Don‘t Knock the Boat: Feminine Characters in Conrad‘s “Heart of Darkness”
Abstract
Kelly Larkin Conway‘s “Don‘t Knock the Boat: Feminine Characters in Conrad‘s ‘Heart of Darkness‘” floats the argument that critics have ignored a key feminine character in the story: The Boat. Indeed, “The Nellie” is the only female character to be christened with a name in Conrad‘s work. Larkin Conway suggests that the Nellie may be unmoored from traditional criticism of femininity in “Heart of Darkness” since it “resists both the expectation of spatial confinement, by transgressing national and cultural boundaries, and stereotypes of fragility” of women in travel writing.

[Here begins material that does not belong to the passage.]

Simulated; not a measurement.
{"formula": "Mg(OH)2", "space_group": "P-3m1", "property": "the optical frequencies, with the atoms that move in each", "method": {"name": "lattice dynamics at Γ, starting from the crystal as relaxed in vdW-DF2", "program": "VASP 6.6.1", "run_in": "vdW-DF2", "as_run": ["VASP calculated the vibrations at Γ from displacements in vdW-DF2, for the relaxed crystal."], "in_general": "The harmonic frequencies at the zone centre of the primitive cell are calculated in the ground state's own method and magnetic order, for a metal or an insulator. They leave out the longitudinal shift, anharmonicity and the rest of the zone, so they can't show that a crystal is stable. Against 15 or more crystals' measurements, r²SCAN's and HSE06's highest frequency was typically 2 or 3% off, more if soft. Our DFT code gives the force constants, or VASP the forces on displaced atoms, from which our own scripts take them. The scripts impose the crystal's symmetry and the acoustic sum rule, and find the modes."}, "notes": ["VASP calculated the vibrations at Γ from displacements in vdW-DF2, for the relaxed crystal."], "values": {"lowest_optical_vibration_at_Γ_in_cm⁻¹": 267, "highest_vibration_at_Γ_without_the_longitudinal_shift_in_cm⁻¹": 3667}, "structure": {"cell": {"a": 3.209, "c": 4.918}, "sites": [["Mg", "1a", 0, 0, 0], ["O", "2d", "1/3", "2/3", 0.2127], ["H", "2d", "1/3", "2/3", 0.4093]], "relaxed_in": "vdW-DF2", "starting_structure": "a measured one from the Crystallography Open Database"}, "notes_on_the_results": {"notes": ["Optical vibrations at Γ in cm⁻¹, each with the element that has the largest share of its kinetic energy: 267 (×2, 99% O), 342 (×2, 58% Mg), 439 (94% O), 445 (×2, 92% H), 469 (58% Mg), 738 (×2, 99% H), 3651 (94% H), 3667 (94% H). In a polar crystal these are the transverse frequencies.", "Each element's frequency in cm⁻¹, if one of its atoms moved in every primitive cell, all in step, with the other atoms held, as a root mean square over sites and directions: Mg 298, O 589 and H 2110. That leaves out the forces between an atom and its own copies, the nearest 3.2 Å away, so an atom that moved alone could be far faster. The root mean square of all the frequencies at Γ, with the three acoustic ones as zero, is 1392 cm⁻¹."]}, "run_times": {"this_calculation": ["VASP, vdW-DF2 forces in one displaced cell for Γ phonons, 6 runs (5 atoms, 240 k-points): 30 to 90 s each on 16 vCPUs, summing to 5.1 min."]}}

Larkin Conway‘s work is buoyed by the critical work of Karen Lawrence, who notes in Penelope Voyages: Women and Travel in the British Literary Tradition that “enduring narratives of the gendering of travel, a narrative that conflates travel and absence in the experience of Penelope, who is left behind” persist in the Western imagination (ix). Larkin Conway shows, however, that we may read the Nellie as the only female character who transgresses traditional gendered roles and “creates the opportunity for a dynamic feminine character” in Conrad‘s story. Larkin Conway does not turn a blind eye to the problematic representations of other women in the novel, but she does suggest Conrad may not always toe the line when it comes to Victorian feminine stereotypes.